The Labour party differs with us in the extreme on this matter. It has made a great deal of its own figures--miscalculated figures, I might say. It stands to reason that if we seek to collect the same amount of money from the same number of people-- [Interruption.] --I shall not give way to the hon. Member for Dagenham on this point because he misunderstands it again and again--the average amount will be the same. But I shall let that pass.

The important point that I want to make to the hon. Gentleman is that he has based his figures on a level of spending by local authorities which has been achieved by the Government only because we had capping powers available to us. We predicted total standard spending by local authorities this year of £39 billion and we have brought it in at £39.2 billion through the use of the threat to cap. The hon. Member for Dagenham cannot have it both ways. He resisted the policy that made the level of spending to which I referred possible, yet he now seems to take credit for tax proposals that are based on that level of spending. More particularly for the future, he is not prepared to allow any limitation of local authority spending. The amount that local authorities spend would rise massively if there were a Labour Government intent on not capping local authorities. The bills that the hon. Member for Dagenham believes could be delivered under his rating policy could not be delivered, because local authority spending would rise through the roof.

When the council tax is introduced under this Government, with the accompaniment of the capping criteria, we shall ensure that we deliver reasonable figures. They will be brought about by the restraint that capping imposes on local authorities. That is the greatest single difference between the Government and the Labour party. We can deliver figures like those which we have proposed to the general public. The Labour party could not deliver them, because it believes that we should return to an era in which local authority spending is allowed to rip.
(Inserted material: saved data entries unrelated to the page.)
NH3 on clean Al(111), coverage 0.91 per nm², intact by RPBE (remark: the same calculation in r2SCAN+rVV10 missed its lab check) => adsorption energy E_ads (negative = exothermic) -0.40 eV
SiH4 on an a-SiO2 slab with surface densities of 2.1 trimethylsiloxy and 2.1 OH per nm², coverage 0.69 per nm², intact by RPA+rSE@PBEsol//r2SCAN+rVV10 (remark: not checked against measurements; distant slab atoms move, so it may depend on the cell's size; one small patch, and a learned potential made the glass; the surface is metastable, as it has a lower form) => adsorption energy E_ads (negative = exothermic) -0.32 eV
CF4 adsorbed on Si(111), with one H on each top Si atom, coverage 0.87 per nm², intact by RPBE-D3//r2SCAN+rVV10 (remark: not checked against measurements) => adsorption energy E_ads (negative = exothermic) -0.09 eV
Ta(NMe2)5 adsorbed on bare α-Al2O3(0001), coverage 0.73 per nm², intact by RPBE-D3//r2SCAN+rVV10 (remark: not checked against measurements; partly dissociated, with a bond stretched by over 18%; at best metastable, as a reacted form is lower in r2SCAN+rVV10) => adsorption energy E_ads (negative = exothermic) -2.51 eV
adsorbed atomic I on Si-terminated, (112)-oriented tetragonal MoSi2 predosed with Mo to a coverage of 19.4 × 10¹⁴ atoms/cm², 1.24 nm² cell by RPBE//rev-vdW-DF2 (remark: the same calculation in rev-vdW-DF2 missed its lab check on clean surfaces; the surface itself rearranges; the layer rearranges into a lower form than its reference) => E_ads (negative if bound) -3.80 eV, change in E_ads with respect to the pristine surface (positive = less strongly bound) -1.48 eV
SiH4 adsorbed on the (111) face of iridium with an existing adlayer of 3.1 acac/nm², 1.61 nm² cell, acac: acetylacetonate by RPBE//rev-vdW-DF2 (remark: the same calculation in rev-vdW-DF2 missed its lab check on clean surfaces; a pose with a barely broken bond is lower; an adsorbed state may be short-lived; it may split as it lands; the layer has a lower arrangement that the search missed; the search may have missed a lower arrangement of the layer) => E_ads (negative if bound) 0.18 eV
CH4 on pristine rutile-type SnO2(110), coverage 0.78 per nm², intact by RPBE-D3//r2SCAN+rVV10 (remark: depends on the slab's thickness) => adsorption energy E_ads (negative = exothermic) -0.25 eV
TiCl4 on β-Ga2O3(010) with a fluorinated surface of 2.9 terminal and 8.7 bridging F per nm², coverage 0.73 per nm², intact by RPBE-D3//r2SCAN+rVV10 (remark: not checked against measurements; the surface is metastable, as it has a lower form) => adsorption energy E_ads (negative = exothermic) -0.86 eV
Co(CO)3(NO) adsorbed on fluorinated monoclinic HfO2(-111), with 18.3 F per nm², coverage 0.76 per nm², intact by HSE06-D3//r2SCAN+rVV10 (remark: not checked against measurements; the surface is metastable, as it has a lower form) => adsorption energy E_ads (negative = exothermic) -0.61 eV
PH3/MgO(100) adsorption system with a bare substrate, coverage 0.71 per nm², intact by r2SCAN+rVV10 (remark: not checked against measurements) => adsorption energy E_ads (negative = exothermic) -0.34 eV
SiH4 adsorbed on CsCl-type RuSi(110) with Ru/Si termination by optB88-vdW//rev-vdW-DF2 (remark: the same calculation in rev-vdW-DF2 missed its lab check; some starts fell apart, so it may be short-lived) => E_ads (negative if bound) -1.37 eV
GaCl3 adsorbed on OH-terminated amorphous InGaZnO4 (6.9 OH nm⁻²), coverage 0.86 per nm², intact by rev-vdW-DF2//r2SCAN+rVV10 (remark: not checked against measurements; one small patch, and a learned potential made the glass; counts from the monomer, though the vapour can be largely dimers; the surface is metastable, as it has a lower form; at best metastable, as a reacted form is lower in r2SCAN+rVV10) => adsorption energy E_ads (negative = exothermic) -1.87 eV
C2H4 adsorbed on Sc/Si-terminated ScSi(010) (axes c < a < b) by RPBE//rev-vdW-DF2 (remark: the same calculation in rev-vdW-DF2 missed its lab check) => E_ads (negative if bound) -0.35 eV, formation energy ΔEf with respect to gaseous CH4 and H2 2.08 eV
AlF adsorbed on the Al/Co-terminated CoAl(110) surface by rev-vdW-DF2 (remark: this method missed its lab check) => E_ads (negative if bound) -2.83 eV, formation energy relative to Al(s), HF(g) and H2(g) -2.78 eV
CF2O on Cu(111) by RPBE//rev-vdW-DF2 (remark: the same calculation in rev-vdW-DF2 missed its lab check) => E_ads (negative if bound) 0.10 eV, ΔE_form (ref. H2O(g), CH4(g), HF(g), H2(g)) 3.09 eV
AlH3(N(CH3)3) adsorbed on Al-terminated RuAl(100) precovered with 2.5 acac per nm², 1.61 nm² cell, acac: acetylacetonate by optB88-vdW//rev-vdW-DF2 (remark: the same calculation in rev-vdW-DF2 missed its lab check on clean surfaces) => E_ads (negative if bound) -1.87 eV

What an extraordinary idea it is that we should delay the extension of capping to local authorities with budgets of below £15 million. The protection that we are talking about is needed now, for the coming year. Local authorities that might be capped will want to know well in advance what the criteria are so that they can avoid being brought into the capping net. For that reason, I believe that it is right not only to introduce the extension to budgets below £15 million but to do so as quickly as possible.